● EXTRACTED TEXT
══════════════════════════════
Overview
This post builds on the previous post where the idea of occupancy and how to simulate occupancy data was presented. We have not yet gotten to imperfect detection and are still assuming that if one goes out to check a site for a critter they will detect the true occupancy state perfectly. This post will cover how you can fit some models to occupancy data (i.e., 0s and 1s) by maximum likelihood. There are certainly existing functions to do this but the methods presented below are a DIY approach to increase understanding.
Objectives
The objectives of this post is to
- Simulate some occupancy data given 2 covariates
- Fit the occupancy data to a model using
- a grid search
- the optim function
- Markov Chain Monte Carlo in JAGS
- R script for this document
We will be assuming perfect detection (i.e., critters are detected given they are present at a site) and relaxing that in future posts.
══════════════════════════════
● EXERCISE
Using the post on fitting occupancy models, answer these questions briefly.
1. By what method will the post fit models to occupancy data?
2. How many covariates are given for simulating the occupancy data?
3. In what program is Markov Chain Monte Carlo to be run?

● EXERCISE DATA
══════════════════════════════
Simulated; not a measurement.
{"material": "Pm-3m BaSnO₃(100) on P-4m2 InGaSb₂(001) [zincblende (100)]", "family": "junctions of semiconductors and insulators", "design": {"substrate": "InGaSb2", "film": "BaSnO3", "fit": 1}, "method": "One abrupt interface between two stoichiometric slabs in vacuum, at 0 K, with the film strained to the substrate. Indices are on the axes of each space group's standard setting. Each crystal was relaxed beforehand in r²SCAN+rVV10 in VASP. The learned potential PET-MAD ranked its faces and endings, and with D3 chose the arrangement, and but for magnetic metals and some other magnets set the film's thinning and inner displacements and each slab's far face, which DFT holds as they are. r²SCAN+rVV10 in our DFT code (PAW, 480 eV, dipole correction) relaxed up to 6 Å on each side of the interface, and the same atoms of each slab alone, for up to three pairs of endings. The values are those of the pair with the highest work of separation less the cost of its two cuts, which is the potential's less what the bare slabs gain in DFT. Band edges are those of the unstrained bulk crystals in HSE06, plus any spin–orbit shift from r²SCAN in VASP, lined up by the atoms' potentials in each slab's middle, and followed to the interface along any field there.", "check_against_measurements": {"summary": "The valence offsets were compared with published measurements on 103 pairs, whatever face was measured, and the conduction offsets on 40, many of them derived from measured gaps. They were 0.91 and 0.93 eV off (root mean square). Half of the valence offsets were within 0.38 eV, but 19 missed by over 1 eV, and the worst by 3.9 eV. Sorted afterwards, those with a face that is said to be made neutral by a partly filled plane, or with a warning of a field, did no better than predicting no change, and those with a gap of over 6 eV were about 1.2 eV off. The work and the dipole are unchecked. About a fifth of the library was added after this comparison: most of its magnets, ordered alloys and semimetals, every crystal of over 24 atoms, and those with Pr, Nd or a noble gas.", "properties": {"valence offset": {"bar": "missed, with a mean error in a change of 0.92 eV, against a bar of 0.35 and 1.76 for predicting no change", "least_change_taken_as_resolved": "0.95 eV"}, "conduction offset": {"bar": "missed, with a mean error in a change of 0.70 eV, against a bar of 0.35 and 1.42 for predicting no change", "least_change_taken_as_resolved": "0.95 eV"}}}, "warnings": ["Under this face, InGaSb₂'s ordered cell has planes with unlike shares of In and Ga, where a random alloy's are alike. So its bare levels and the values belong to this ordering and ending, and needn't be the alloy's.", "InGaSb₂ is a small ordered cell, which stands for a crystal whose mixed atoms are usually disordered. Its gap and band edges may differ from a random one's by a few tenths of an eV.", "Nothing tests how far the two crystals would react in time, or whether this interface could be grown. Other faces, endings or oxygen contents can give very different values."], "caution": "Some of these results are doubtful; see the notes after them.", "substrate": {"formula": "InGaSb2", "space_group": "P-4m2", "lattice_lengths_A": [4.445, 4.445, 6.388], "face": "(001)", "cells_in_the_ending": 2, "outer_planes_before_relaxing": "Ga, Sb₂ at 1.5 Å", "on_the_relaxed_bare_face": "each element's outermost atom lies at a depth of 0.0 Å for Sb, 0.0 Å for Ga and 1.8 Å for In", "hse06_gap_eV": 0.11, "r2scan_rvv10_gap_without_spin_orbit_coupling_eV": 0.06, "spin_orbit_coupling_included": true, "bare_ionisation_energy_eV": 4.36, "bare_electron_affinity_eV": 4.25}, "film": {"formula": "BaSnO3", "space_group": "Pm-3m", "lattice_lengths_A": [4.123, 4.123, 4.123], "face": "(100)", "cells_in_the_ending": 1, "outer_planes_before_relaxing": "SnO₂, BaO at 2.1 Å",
══════════════════════════════
● TASK RESPONSE
1. Maximum likelihood
2. Two
3. JAGS